Status

Discussion Thread

https://lists.apache.org/thread/vsnhhoyxw8x2r8bwvdsyq4l1vxhry154

Vote Thread
JIRA

FLINK-39546 - Getting issue details... STATUS  

Target Release

FLINK - 2.4

Current State



Motivation

"It's 2 AM. The on-call engineer wakes up to a pager. A streaming job that has been quietly running for six months suddenly stretches its checkpoint duration from 30 seconds to 12 minutes. Backpressure climbs. Watermarks lag. The dashboards show "checkpoint duration up", "checkpoint size unchanged", and nothing else. Was it the network? RocksDB? S3? They reach for tcpdump. They reach for AWS CloudTrail. They reach, eventually, for guesswork."

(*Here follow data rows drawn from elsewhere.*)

orthorhombic GeO (P212121, no. 19) by r²SCAN+rVV10 → shear elastic modulus 22 GPa, elastic modulus (E) 55 GPa
HgTeO4 (P2/c) by HSE → V/N 14.9 Å³ per atom
Ca2AlNbO6 (P21/c), (11-1) surface by r²SCAN → ionization potential 5.41 eV
orthorhombic La3SiSb (Pnma, no. 62) by r²SCAN+rVV10 (remark: the magnetic order is undecided) → largest atomic magnetic moment 0.17 μB, magnetic polarization J 0.07 T, unsigned degree of spin polarisation at E_F 9 %
FeCoGa (P-3m1) by r²SCAN+DMFT at 600 K with a fixed double counting → light transmittance τ_v (metal film, thickness 10 nm, DMFT) 27 %, PM-phase bandgap E_g in the DMFT calculation of optical spectra 0.0 eV, conductivity spectral weight from 0 to 0.5 eV in DMFT, normalised to its band-theory value 82 %, α_DMFT(λ = 5000 nm) 22.7 per μm, R(5000 nm) from DMFT 80 %, α_sol (flat surface, DMFT) 43 %
orthorhombic CaTiO3 (Pnma), (100) surface by r²SCAN → surface formation energy 1.15 J/m2
hexagonal Zr5GeSb3 (P63/mcm, no. 193) by G0W0@r²SCAN → excited-electron lifetime at 2 eV from one-shot GW 7.6 fs, hot-electron inelastic mean free path at 2 eV calculated with G0W0 2.1 nm, hot-electron inelastic mean free path at 5 eV calculated with G0W0 0.4 nm, hot-hole lifetime at 2 eV (G0W0) 8.4 fs, G0W0 hole inelastic mean free path at 2 eV 1.8 nm
rhombohedral Sc2C3N6 (R-3c, no. 167) by r²SCAN → r2SCAN bandgap divided by the mean electron effective mass 1.74 eV/mₑ
rhombohedral Al10MgO16 (R3m, no. 160) by r²SCAN → first-step gravimetric water uptake from ice, relative to the starting solid 13.1 %
LiMg3Ga3 (Cmcm), wavelength: 633, thickness: 10 by r²SCAN → minimum plasma frequency over polarization directions 4.87 eV, intermediate principal plasma energy normalized to the largest 0.72, R at 633 nm 63 %, plasmonic figure of merit −ε′/ε″ at 633 nm 0.45, CIE 1976 lightness (L*) 84, a* 1
rhombohedral AlScO3 (R-3, no. 148) by r²SCAN → shear elastic modulus 106 GPa, elastic modulus (E) 274 GPa; vs expt.: AlScO3 (perovskite, Pnma): shear modulus 140 GPa (isotropic aggregate)
Nb8V (I4/mmm), (109) surface by r²SCAN → WF 4.53 eV
CuCdGaS3 (Cc) by r²SCAN+rVV10 → V/N 20.4 Å³ per atom
monoclinic Ga4CaO7(2 0 1) surface (C2/c, no. 15) by r²SCAN → surface formation energy 1.19 J/m2
Ti2TcAl (Fm-3m) by r²SCAN → V/N 15.3 Å³ per atom
wurtzite-derived Mg2PN3 by r²SCAN+rVV10 → ρ_calc 3.14 g/cm³, decomposition energy (negative if stable) -247 meV/atom, cohesive energy of the solid 4.77 eV per atom
tetragonal ZnHgCa2S4 (I-4, no. 82) by r²SCAN → E_f -1.34 eV per atom
NaGaTe2 (I4/mcm) by strained cells' levels (r²SCAN, without spin-orbit coupling) → DP constant for holes 1.4 eV
In7Te (Fm-3m) by r²SCAN → E_f -0.02 eV per atom
rhombohedral Zn3RuSc2 (R-3m, no. 166) by linear response in r²SCAN → total EPC strength 0.42
MgZr4C3 (R-3m) by r²SCAN → hyperbolic bandwidth 0.00 eV, chroma √(a*² + b*²) 2, CIE 1976 lightness (L*) 75.3, a* -1, colour coordinate b* -2, minimum plasma frequency over polarization directions 2.15 eV
orthorhombic Rb2SiAs2(0 1 0) surface (Ibam, no. 72) by r²SCAN → surface formation energy 0.18 J/m2
monoclinic AcCN2Cl (P21/m, no. 11) by HSE → theoretical energy gap 5.06 eV
tetragonal Zn2Ca3Li5 (P4/mbm, no. 127) by isotropic Eliashberg theory in r²SCAN → isotropic Eliashberg T_c (r2SCAN, SOC-corrected where applicable) 0.2 K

## Cs2 Cu2 Sn1 Te4 in C222
DFT-PBEsol results
theoretical band gap: 0.00 eV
When Ni2SiSe4 (Fd-3m) is calculated with DFT (r2SCAN), the density of states N(E) averaged over approximately EF ± 0.4 eV is 0.635 states/eV per atom.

Computed values

Hf3SnSe6Te2, As incorporated on the Te sublattice (next to 3 Hf) in a sheet, site fraction 1/6
functional: HISS
density of electronic states g(E) within roughly 0.4 eV on either side of the Fermi level: 0.126 states/eV per atom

Simulation summary

Formula, Space group, System, Method, Remark, γ_surf [J/m^2]
(BF₃)(PF₃), #19, (001)-oriented surface, r2SCAN+rVV10, perhaps lowered by a distortion, 0.09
First-principles data

MS-B86bl gives Sn2SeO5 [P-421c] a theoretical band gap of 3.19 eV.
r2SCAN predicts that NbCrTi₄Si₂C₈ [Pm] has a density of states within about 0.4 eV of the Fermi level of 0.209 states/eV per atom and a spin polarisation near the Fermi level of 29.46 %.
EAM (force field) gives FePt₂Ni [P2/m] a shear modulus (Hill average) of 54.93 GPa, a Young's modulus (Hill average) of 151.5 GPa, a Poisson's ratio (Hill average) of 0.379, a longitudinal speed of sound in a polycrystal of 4.124 km/s, a transverse speed of sound in a polycrystal of 1.821 km/s and an elastic Debye temperature of 262.6 K.
PET-OMAD-S (machine-learned potential) predicts that BaPdGa6 [P4/mmm] (+2% biaxial strain in the (001) plane, other dimensions held) has an energy relative to the unstrained cell of 6.801 meV/atom and a mean in-plane stress, positive in tension of 2.631 GPa.
r2SCAN predicts that Ba₂PtHgN [P4/mmm] has a density of states within about 0.2 eV of the Fermi level of 0.676 states/eV per atom.
HSE06+D3 predicts that C10H14MgN4O8 [P-1] (-0.75% biaxial strain in the (001) plane) has a theoretical band gap of 4.81 eV.
PBEsol gives MoNi3Ge2Si2 [Amm2] a volume of 12.8 Å³/atom.
r2SCAN predicts that WPt₆Ga [P4/mmm] has a volume of 15.2 Å³/atom.
LDA gives CdHfN2 [P3m1] an elastic Debye temperature of 358.4 K.
MACE-MPA-0 (machine-learned potential) gives Ni₈Si [I4/mmm] an elastic constant C44 of 126.2 GPa, a Poisson's ratio (Hill average) of 0.323, a longitudinal speed of sound in a polycrystal of 6.144 km/s, a transverse speed of sound in a polycrystal of 3.143 km/s and an elastic Debye temperature of 473.8 K.
LDA gives α-nitrogen [Pa-3] (pressurized to 0.5 GPa) (remark: doubtful: the result may owe much to the strain of another method's geometry) a theoretical band gap of 6.97 eV. When N2 (Pa-3) is measured, the optical gap is 8.5 eV (film, 6 K, VUV absorption).
HSE06+D3(BJ) predicts that BiZnPTe [R-3m] (lattice parameters set to YZnPTe values) has a theoretical band gap of 0.68 eV.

Computed values

Task: estimate the HISS+SOC result for a (110) slab of Ba-Sr-Ca compound Ba$_4$Sr$_3$Ca$_2$ [C2/m] (film 12.5 angstroms in thickness).
Answer: work function 2.5 eV

Task: estimate the HSE06 result for Ti$_3$GaC (titanium gallium carbide) [C2/m].
Answer: density of states within about 0.2 eV of the Fermi level 0.477 states/eV per atom

Q: What does r²SCAN give for a (10$\bar{1}$0) slab of Fe-Pt compound FePt$_5$ [P$\bar{6}$2m] (film 4.1 angstroms in thickness)?
A: The net magnetic moment is 1.1 μB per atom.

Task: estimate the LDA result for ordered In$_{0.2}$Ga$_{0.8}$As$_{0.8}$Sb$_{0.2}$ (010) [Cm] (film 6.2 angstroms in thickness) (remark: doubtful: it includes the strain energy of another functional's geometry).
Answer: surface energy 0.8 J/m²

low-density a-InGaZnO4 model with ρ = 5.53 g·cm⁻³, O atom (bonded to 1 In, 1 Ga and 1 Zn; 3.92 Å from the defect) at interstitial H (charge -1; as a hydroxyl; nearest metals Ga at 2.4 Å, Zn at 2.5 Å, Ga at 2.7 Å, In at 2.9 Å and Zn at 3.0 Å) / LAK on r2SCAN geometries (remark: such values missed their lab check; a learned potential made the glass; metals trap two of the electrons, and in HSE06 such forms are almost never as stable as charge +1; includes a lasting rearrangement of the glass) / quadrupole coupling C_Q of ¹⁷O: 4.84 MHz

This FLIP is about that moment.


Apache Flink's filesystem layer is one of the most heavily used components in production. Every checkpoint, every savepoint, every file sink, every state download passes through it. The most predominantly used filesystem is S3 FS. And yet, when something goes wrong inside that layer, Flink tells the operator almost nothing. The metric surface today is dominated by aggregate file IO counters and after-the-fact checkpoint durations. There is no observability for:

  • whether S3 is throttling our job (HTTP 503 SlowDown).

  • whether our retries are masking real problems.

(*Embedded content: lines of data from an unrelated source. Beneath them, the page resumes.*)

1. ordered Cd0.125Zn0.875O (space group #156): HSE atomic volume 12 Å3/atom
2. Mg2OsH6 (space group Fm-3m): r²SCAN atomic volume 8 Å3/atom
3. TiFePd6 (space group #123): r2SCAN+rVV10 atomic volume 14 Å3/atom
4. Cu2SiSe3 (space group #9): r²SCAN atomic volume 21 Å3/atom
5. Ta3MnFe8 (space group R3m): r²SCAN atomic volume 13 Å3/atom
6. Sc4Te3 (space group #220): r²SCAN atomic volume 23 Å3/atom
7. SrCrO(BO3) (space group Pnma): r2SCAN+U atomic volume 12 Å3/atom
8. Mg2Si (space group #225): r²SCAN atomic volume 21 Å3/atom; vs expt.: volume 21.22 Å³/atom (diffraction)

[r2SCAN] Sc2MnSi2 (C2/m): ρλ along the worst axis = 92.0 ×10⁻¹⁶ Ω m²
[r2SCAN] TiCuGa (P-6m2): ρλ along the worst axis = 21.2 ×10⁻¹⁶ Ω m²
[r2SCAN] HfIn (C2/m): ρλ along the worst axis = 21.8 ×10⁻¹⁶ Ω m²
[r2SCAN] Pt5Cu4Al (P4/mmm): ρλ along the worst axis = 18.0 ×10⁻¹⁶ Ω m²
[r2SCAN] MnPd9Sn2 (P4/mmm): ρλ along the worst axis = 17.2 ×10⁻¹⁶ Ω m², degree of spin polarization of the current = 17 %
[r2SCAN] Mg8Pt2Au (Immm): ρλ along the worst axis = 18.1 ×10⁻¹⁶ Ω m²
[r2SCAN] SrCaGa3 (Cmcm): ρλ along the worst axis = 48.9 ×10⁻¹⁶ Ω m²
[r2SCAN] NiPdGaAl (P4mm): ρλ along the worst axis = 8.83 ×10⁻¹⁶ Ω m²
[r2SCAN] Ca3Ni2Ge3 (Cmcm): ρλ along the worst axis = 27.6 ×10⁻¹⁶ Ω m²
[r2SCAN] Sr2IrSi3 (Fmmm): ρλ along the worst axis = 236 ×10⁻¹⁶ Ω m²
[r2SCAN] NaCuCrS3 (P21/m): ρλ along the worst axis = 530 ×10⁻¹⁶ Ω m², degree of spin polarization of the current = 14 %
[r2SCAN] Fe4Ni15Zn (P4/mmm): ρλ along the worst axis = 11.9 ×10⁻¹⁶ Ω m², degree of spin polarization of the current = 73 %
[r²SCAN+rVV10] La4AuAsSe2 (P2/m): ρλ along the worst axis = 45.2 ×10⁻¹⁶ Ω m²
[r2SCAN] SrPt4Ge2 (P42/mnm): ρλ along the worst axis = 28.6 ×10⁻¹⁶ Ω m²
[r2SCAN] Ce2BeSiC (P21/m): ρλ along the worst axis = 45.9 ×10⁻¹⁶ Ω m², degree of spin polarization of the current = -36 %
[r2SCAN] Sc8CN3S3 (R-3m): ρλ along the worst axis = 33.6 ×10⁻¹⁶ Ω m²
[r2SCAN] MnPt6In (P4/mmm): ρλ along the worst axis = 9.44 ×10⁻¹⁶ Ω m², degree of spin polarization of the current = 19 %
[r2SCAN] Cr2IrB2 (Immm): ρλ along the worst axis = 20.7 ×10⁻¹⁶ Ω m²
[r2SCAN] Sr2In7Ga (P-4m2): ρλ along the worst axis = 78.0 ×10⁻¹⁶ Ω m²
[r2SCAN] La2MnRh3Sb4 (P-4m2): ρλ along the worst axis = 63.6 ×10⁻¹⁶ Ω m², degree of spin polarization of the current = 20 %
[r2SCAN] NiFe2Se4 (C2/m): ρλ along the worst axis = 134 ×10⁻¹⁶ Ω m², degree of spin polarization of the current = 39 %
[r2SCAN] Cu2Au6Al (P42/mnm): ρλ along the worst axis = 12.6 ×10⁻¹⁶ Ω m²
[r2SCAN] In (I41/acd): ρλ along the worst axis = 11.1 ×10⁻¹⁶ Ω m²
[r2SCAN] Sr3Ag2Au3 (Cmcm): ρλ along the worst axis = 52.0 ×10⁻¹⁶ Ω m²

  • Which S3 operation is slow (PUT? CompleteMultipartUpload? GET range read?)

  • whether our entropy prefix is actually spreading the load.

  • whether we are leaking incomplete multipart uploads (a real, recurring cost issue).

  • whether NativeS3InputStream silently reopening because of intermittent EOFs.

  • Which P99 latency moved when our checkpoints regressed?

Every one of these has been the root cause of a real production incident. Today, finding any of them requires correlating Flink logs with CloudTrail, capturing TCP packets, or most often guessing. Operators of production Flink+S3 systems consistently report this as one of their top operational pain points. It is the gap between "Flink works" and "Flink is operable."

Goal

  1. Make S3 traffic from flink-s3-fs-native directly observable through Flink's existing metric system, with no additional dashboards or alerting pipelines.

  2. Surface a small, high-signal set of metrics that answers the operational questions above.

  3. Do this in a way that other filesystem plugins can adopt with the same plumbing so that other filesystems can also use it.

  4. Avoid two recurring failure modes in observability work: cardinality explosion and metric overhead that erodes the very performance we are trying to measure.

Non-Goal

  1. Replacing AWS CloudWatch or OpenTelemetry-based pipelines for users who already operate them.

  2. Rewriting the AWS SDK's instrumentation. We will reuse its built-in MetricPublisher mechanism.

  3. Per-checkpoint-correlated metrics ("which PUT belonged to checkpoint 42?"). Possible, but deferred to a follow-up FLIP — see the Open Questions section.

  4. flink-s3-fs-presto or flink-s3-fs-hadoop is out of scope. But the API change is designed to allow them to adopt it cleanly.

What's Required for Debugging (the working set of questions)

The metrics shipped by this FLIP must answer the following, in production, in real time:

Operational question

Metric this FLIP introduces

Are we being throttled by S3 right now?

flink_fs_s3n_throttle_count

Which operation is slow?

flink_fs_s3n_api_call_duration_ms{op} (P50/P95/P99)

Is our retry rate masking errors?

flink_fs_s3n_retry_count{reason}

Are we leaking incomplete MPUs?

flink_fs_s3n_mpu_aborted_total and mpu_in_flight

Is NativeS3InputStream Reopening a lot?

flink_fs_s3n_stream_reopen_count{reason}

Is our connection pool saturated?

flink_fs_s3n_connection_acquire_duration_ms

What's our actual S3 throughput?

flink_fs_s3n_bytes_{read,written}

Is the entropy prefix spreading load?

flink_fs_s3n_entropy_bucket_count{prefix_hash} (opt-in)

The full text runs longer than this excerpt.